Give back only the lines in the records below from the one with "of -1.120 eV." to the one with "Q: What does r2SCAN+rVV10", both inclusive, word for word.

--- --- ---

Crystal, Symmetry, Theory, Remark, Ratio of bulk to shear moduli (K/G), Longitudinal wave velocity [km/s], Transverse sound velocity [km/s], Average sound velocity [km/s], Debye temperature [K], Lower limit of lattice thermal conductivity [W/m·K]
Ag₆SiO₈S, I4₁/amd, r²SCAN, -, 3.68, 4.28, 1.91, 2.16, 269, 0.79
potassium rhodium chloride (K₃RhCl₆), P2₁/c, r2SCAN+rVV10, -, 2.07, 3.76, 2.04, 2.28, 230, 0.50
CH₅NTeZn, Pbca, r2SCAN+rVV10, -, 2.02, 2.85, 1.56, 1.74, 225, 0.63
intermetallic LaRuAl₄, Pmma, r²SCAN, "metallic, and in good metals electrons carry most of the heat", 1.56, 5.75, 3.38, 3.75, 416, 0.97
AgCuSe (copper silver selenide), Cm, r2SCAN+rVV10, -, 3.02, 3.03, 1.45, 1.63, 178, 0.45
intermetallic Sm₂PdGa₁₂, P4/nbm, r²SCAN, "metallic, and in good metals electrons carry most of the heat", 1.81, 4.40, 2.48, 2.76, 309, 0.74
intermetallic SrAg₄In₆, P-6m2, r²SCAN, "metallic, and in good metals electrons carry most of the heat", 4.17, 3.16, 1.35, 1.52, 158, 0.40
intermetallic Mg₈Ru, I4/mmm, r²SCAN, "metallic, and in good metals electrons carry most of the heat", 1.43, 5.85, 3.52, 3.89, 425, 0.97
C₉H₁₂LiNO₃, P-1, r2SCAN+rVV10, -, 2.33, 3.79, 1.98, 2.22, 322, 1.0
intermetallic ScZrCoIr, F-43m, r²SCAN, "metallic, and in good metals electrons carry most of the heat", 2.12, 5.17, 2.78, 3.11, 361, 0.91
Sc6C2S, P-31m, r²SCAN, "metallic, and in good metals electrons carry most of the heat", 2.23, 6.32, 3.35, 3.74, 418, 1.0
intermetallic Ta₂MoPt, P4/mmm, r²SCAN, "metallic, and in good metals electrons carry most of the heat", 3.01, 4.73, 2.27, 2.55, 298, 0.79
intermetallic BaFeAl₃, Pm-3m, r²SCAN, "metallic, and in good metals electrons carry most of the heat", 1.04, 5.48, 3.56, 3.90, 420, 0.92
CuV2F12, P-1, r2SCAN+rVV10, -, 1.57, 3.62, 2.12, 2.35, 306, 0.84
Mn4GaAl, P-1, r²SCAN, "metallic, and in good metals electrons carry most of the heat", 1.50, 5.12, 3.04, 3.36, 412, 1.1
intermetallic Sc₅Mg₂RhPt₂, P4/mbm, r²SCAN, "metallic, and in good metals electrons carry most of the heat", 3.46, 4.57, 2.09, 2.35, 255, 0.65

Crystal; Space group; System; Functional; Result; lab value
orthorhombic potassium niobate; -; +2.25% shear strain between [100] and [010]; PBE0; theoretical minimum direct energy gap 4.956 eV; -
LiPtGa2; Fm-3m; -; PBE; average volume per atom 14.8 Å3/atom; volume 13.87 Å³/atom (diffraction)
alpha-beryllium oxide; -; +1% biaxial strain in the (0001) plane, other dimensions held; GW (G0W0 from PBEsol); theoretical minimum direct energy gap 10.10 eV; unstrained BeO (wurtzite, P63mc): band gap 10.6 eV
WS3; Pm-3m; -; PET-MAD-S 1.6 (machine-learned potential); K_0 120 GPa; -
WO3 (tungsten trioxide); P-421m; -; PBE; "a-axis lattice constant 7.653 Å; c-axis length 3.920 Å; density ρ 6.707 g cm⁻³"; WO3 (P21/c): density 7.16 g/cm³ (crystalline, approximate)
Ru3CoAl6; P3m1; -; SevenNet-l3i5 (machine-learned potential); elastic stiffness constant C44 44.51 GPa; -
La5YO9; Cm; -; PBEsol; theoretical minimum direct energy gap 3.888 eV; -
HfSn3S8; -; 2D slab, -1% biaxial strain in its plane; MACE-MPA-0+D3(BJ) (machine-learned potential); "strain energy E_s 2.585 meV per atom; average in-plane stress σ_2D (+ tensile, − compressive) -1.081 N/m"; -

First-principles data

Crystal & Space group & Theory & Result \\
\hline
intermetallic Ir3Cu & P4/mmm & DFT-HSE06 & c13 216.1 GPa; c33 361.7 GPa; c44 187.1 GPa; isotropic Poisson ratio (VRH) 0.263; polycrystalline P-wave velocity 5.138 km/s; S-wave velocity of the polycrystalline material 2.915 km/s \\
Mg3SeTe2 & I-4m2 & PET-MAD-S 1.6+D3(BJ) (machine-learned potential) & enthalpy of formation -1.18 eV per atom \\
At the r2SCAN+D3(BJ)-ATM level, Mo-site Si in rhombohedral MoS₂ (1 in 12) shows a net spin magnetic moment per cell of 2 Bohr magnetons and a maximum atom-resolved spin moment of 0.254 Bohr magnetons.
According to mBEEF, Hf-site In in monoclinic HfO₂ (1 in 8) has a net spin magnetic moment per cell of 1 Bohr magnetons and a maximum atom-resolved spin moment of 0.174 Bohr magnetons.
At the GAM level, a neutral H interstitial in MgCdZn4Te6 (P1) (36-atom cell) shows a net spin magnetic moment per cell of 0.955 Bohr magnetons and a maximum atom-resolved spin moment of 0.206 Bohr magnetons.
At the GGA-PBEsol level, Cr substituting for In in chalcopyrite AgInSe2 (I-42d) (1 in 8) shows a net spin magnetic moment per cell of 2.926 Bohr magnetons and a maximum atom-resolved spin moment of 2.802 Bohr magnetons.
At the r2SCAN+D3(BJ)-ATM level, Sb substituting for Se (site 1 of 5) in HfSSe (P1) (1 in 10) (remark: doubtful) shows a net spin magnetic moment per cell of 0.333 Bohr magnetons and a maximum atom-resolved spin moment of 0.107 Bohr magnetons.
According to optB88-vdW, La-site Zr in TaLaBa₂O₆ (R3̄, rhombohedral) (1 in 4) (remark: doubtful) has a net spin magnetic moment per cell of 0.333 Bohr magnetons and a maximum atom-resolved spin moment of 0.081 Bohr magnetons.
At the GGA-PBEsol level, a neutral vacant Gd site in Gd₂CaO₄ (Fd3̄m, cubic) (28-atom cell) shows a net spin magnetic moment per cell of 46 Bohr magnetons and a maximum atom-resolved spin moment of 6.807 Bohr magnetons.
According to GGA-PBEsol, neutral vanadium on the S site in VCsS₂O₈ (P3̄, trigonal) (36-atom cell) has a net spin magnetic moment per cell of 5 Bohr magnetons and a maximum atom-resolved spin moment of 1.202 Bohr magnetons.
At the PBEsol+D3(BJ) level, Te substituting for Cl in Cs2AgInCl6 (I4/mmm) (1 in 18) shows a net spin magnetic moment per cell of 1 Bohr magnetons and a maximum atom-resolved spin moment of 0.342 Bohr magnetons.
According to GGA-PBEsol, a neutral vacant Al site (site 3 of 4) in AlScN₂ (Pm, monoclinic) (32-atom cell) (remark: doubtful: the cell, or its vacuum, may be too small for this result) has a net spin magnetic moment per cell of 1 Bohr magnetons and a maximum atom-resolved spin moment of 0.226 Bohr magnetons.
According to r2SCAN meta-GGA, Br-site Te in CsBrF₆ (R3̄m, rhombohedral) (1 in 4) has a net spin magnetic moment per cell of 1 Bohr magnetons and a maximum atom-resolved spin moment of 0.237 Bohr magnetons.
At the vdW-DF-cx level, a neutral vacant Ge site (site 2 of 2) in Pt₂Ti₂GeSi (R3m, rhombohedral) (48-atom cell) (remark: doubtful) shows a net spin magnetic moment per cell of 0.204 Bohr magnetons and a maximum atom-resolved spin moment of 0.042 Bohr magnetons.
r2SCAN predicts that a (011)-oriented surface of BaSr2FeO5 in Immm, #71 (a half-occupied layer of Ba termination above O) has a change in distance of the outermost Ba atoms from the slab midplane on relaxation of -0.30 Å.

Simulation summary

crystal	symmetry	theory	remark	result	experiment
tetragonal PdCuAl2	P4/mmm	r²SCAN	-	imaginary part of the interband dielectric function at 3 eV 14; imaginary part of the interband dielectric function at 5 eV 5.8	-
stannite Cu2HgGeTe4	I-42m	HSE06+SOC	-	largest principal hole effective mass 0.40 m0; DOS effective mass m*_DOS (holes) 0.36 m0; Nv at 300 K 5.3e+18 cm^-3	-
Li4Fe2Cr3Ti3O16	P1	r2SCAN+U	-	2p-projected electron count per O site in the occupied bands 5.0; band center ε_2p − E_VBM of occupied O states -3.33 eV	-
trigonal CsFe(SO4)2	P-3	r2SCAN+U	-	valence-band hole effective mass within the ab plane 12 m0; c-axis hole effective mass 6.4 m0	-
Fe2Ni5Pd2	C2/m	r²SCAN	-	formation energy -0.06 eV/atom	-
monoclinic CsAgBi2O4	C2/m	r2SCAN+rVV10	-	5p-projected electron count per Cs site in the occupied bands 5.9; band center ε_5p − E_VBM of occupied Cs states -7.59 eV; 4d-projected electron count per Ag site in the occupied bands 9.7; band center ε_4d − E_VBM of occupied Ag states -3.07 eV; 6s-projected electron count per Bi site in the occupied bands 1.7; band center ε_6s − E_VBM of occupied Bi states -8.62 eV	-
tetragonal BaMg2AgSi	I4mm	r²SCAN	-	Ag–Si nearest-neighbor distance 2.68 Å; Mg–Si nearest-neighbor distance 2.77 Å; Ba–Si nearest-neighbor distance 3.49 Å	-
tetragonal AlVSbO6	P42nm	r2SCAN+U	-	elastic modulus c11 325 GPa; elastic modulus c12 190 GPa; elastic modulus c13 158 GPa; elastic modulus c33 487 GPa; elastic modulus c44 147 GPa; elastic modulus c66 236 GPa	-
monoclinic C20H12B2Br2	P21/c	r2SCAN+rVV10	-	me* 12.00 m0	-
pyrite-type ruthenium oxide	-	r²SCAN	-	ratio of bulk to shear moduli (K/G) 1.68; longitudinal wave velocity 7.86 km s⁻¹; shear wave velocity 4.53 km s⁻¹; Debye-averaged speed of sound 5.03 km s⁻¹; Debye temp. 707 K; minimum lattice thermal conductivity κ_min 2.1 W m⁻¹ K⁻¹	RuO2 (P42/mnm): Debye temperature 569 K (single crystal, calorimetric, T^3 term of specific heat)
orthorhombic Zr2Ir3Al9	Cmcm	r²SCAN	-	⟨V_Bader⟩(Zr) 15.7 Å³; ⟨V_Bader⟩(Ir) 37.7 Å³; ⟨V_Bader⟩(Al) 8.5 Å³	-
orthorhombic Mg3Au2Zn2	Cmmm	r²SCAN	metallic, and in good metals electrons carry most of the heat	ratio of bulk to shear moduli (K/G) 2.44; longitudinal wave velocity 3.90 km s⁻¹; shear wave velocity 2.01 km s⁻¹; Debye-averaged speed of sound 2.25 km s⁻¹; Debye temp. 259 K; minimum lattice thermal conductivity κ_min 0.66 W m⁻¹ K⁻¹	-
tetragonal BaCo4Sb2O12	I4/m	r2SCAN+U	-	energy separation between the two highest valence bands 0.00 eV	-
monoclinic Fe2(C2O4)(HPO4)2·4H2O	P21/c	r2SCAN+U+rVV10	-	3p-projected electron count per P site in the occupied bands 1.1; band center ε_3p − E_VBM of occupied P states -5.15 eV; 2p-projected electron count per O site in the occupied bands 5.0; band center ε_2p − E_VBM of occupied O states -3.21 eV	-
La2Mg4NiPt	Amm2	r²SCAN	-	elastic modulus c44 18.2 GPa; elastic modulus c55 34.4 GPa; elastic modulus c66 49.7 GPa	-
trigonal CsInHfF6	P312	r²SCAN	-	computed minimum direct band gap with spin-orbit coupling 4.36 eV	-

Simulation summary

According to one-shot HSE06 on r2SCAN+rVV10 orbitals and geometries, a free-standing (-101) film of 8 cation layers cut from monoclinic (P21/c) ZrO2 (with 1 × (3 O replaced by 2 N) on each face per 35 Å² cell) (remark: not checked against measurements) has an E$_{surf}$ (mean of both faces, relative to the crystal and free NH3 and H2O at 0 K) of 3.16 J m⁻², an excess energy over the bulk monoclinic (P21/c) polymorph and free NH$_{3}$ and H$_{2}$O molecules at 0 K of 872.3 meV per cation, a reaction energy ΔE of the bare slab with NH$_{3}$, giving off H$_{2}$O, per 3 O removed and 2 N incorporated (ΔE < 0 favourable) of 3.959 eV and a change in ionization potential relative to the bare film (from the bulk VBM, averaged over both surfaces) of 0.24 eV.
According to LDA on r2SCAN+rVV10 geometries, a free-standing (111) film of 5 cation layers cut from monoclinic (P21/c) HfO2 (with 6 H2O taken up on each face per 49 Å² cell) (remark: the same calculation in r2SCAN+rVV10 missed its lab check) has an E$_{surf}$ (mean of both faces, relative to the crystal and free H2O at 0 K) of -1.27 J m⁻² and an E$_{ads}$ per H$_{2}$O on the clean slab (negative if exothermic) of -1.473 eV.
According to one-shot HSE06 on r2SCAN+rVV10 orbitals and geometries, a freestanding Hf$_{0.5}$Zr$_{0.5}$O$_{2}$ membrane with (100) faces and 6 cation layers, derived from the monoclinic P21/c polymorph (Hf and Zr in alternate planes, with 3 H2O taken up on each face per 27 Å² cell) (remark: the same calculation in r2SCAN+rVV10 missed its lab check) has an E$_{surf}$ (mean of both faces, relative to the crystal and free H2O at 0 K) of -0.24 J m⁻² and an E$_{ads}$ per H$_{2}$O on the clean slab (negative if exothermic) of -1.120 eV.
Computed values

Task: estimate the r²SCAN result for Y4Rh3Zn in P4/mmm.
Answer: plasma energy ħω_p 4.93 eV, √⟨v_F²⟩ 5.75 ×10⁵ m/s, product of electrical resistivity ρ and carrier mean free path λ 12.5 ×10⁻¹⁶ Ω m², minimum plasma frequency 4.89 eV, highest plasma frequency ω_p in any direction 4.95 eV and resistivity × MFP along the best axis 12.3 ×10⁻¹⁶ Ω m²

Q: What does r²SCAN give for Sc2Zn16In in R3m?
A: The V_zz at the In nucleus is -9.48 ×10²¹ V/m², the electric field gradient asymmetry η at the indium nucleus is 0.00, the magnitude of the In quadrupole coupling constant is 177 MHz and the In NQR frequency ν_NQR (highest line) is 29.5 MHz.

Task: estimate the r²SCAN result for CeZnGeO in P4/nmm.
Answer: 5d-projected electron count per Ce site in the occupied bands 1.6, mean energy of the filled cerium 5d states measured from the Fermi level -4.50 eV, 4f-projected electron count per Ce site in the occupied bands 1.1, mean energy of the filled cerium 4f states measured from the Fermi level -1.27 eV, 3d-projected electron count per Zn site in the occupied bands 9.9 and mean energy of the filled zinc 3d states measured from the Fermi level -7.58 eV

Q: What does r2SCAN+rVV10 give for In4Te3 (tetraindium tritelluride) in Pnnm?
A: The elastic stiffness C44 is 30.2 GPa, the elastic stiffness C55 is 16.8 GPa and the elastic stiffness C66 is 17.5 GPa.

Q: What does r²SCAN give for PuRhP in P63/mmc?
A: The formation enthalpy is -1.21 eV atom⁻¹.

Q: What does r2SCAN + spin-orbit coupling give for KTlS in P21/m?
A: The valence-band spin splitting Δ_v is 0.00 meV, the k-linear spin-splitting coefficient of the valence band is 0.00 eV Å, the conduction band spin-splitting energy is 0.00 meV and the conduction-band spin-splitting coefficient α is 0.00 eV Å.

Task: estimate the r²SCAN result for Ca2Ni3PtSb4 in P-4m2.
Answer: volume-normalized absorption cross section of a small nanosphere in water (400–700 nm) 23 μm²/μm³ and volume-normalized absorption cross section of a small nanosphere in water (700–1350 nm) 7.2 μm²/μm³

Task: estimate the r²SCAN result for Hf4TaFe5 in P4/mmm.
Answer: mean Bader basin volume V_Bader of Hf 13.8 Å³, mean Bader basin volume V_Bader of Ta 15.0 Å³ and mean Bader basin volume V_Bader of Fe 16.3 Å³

--- --- ---

> _Solved problem_:
According to one-shot HSE06 on r2SCAN+rVV10 orbitals and geometries, a freestanding Hf$_{0.5}$Zr$_{0.5}$O$_{2}$ membrane with (100) faces and 6 cation layers, derived from the monoclinic P21/c polymorph (Hf and Zr in alternate planes, with 3 H2O taken up on each face per 27 Å² cell) (remark: the same calculation in r2SCAN+rVV10 missed its lab check) has an E$_{surf}$ (mean of both faces, relative to the crystal and free H2O at 0 K) of -0.24 J m⁻² and an E$_{ads}$ per H$_{2}$O on the clean slab (negative if exothermic) of -1.120 eV.
Computed values

Task: estimate the r²SCAN result for Y4Rh3Zn in P4/mmm.
Answer: plasma energy ħω_p 4.93 eV, √⟨v_F²⟩ 5.75 ×10⁵ m/s, product of electrical resistivity ρ and carrier mean free path λ 12.5 ×10⁻¹⁶ Ω m², minimum plasma frequency 4.89 eV, highest plasma frequency ω_p in any direction 4.95 eV and resistivity × MFP along the best axis 12.3 ×10⁻¹⁶ Ω m²

Q: What does r²SCAN give for Sc2Zn16In in R3m?
A: The V_zz at the In nucleus is -9.48 ×10²¹ V/m², the electric field gradient asymmetry η at the indium nucleus is 0.00, the magnitude of the In quadrupole coupling constant is 177 MHz and the In NQR frequency ν_NQR (highest line) is 29.5 MHz.

Task: estimate the r²SCAN result for CeZnGeO in P4/nmm.
Answer: 5d-projected electron count per Ce site in the occupied bands 1.6, mean energy of the filled cerium 5d states measured from the Fermi level -4.50 eV, 4f-projected electron count per Ce site in the occupied bands 1.1, mean energy of the filled cerium 4f states measured from the Fermi level -1.27 eV, 3d-projected electron count per Zn site in the occupied bands 9.9 and mean energy of the filled zinc 3d states measured from the Fermi level -7.58 eV

Q: What does r2SCAN+rVV10 give for In4Te3 (tetraindium tritelluride) in Pnnm?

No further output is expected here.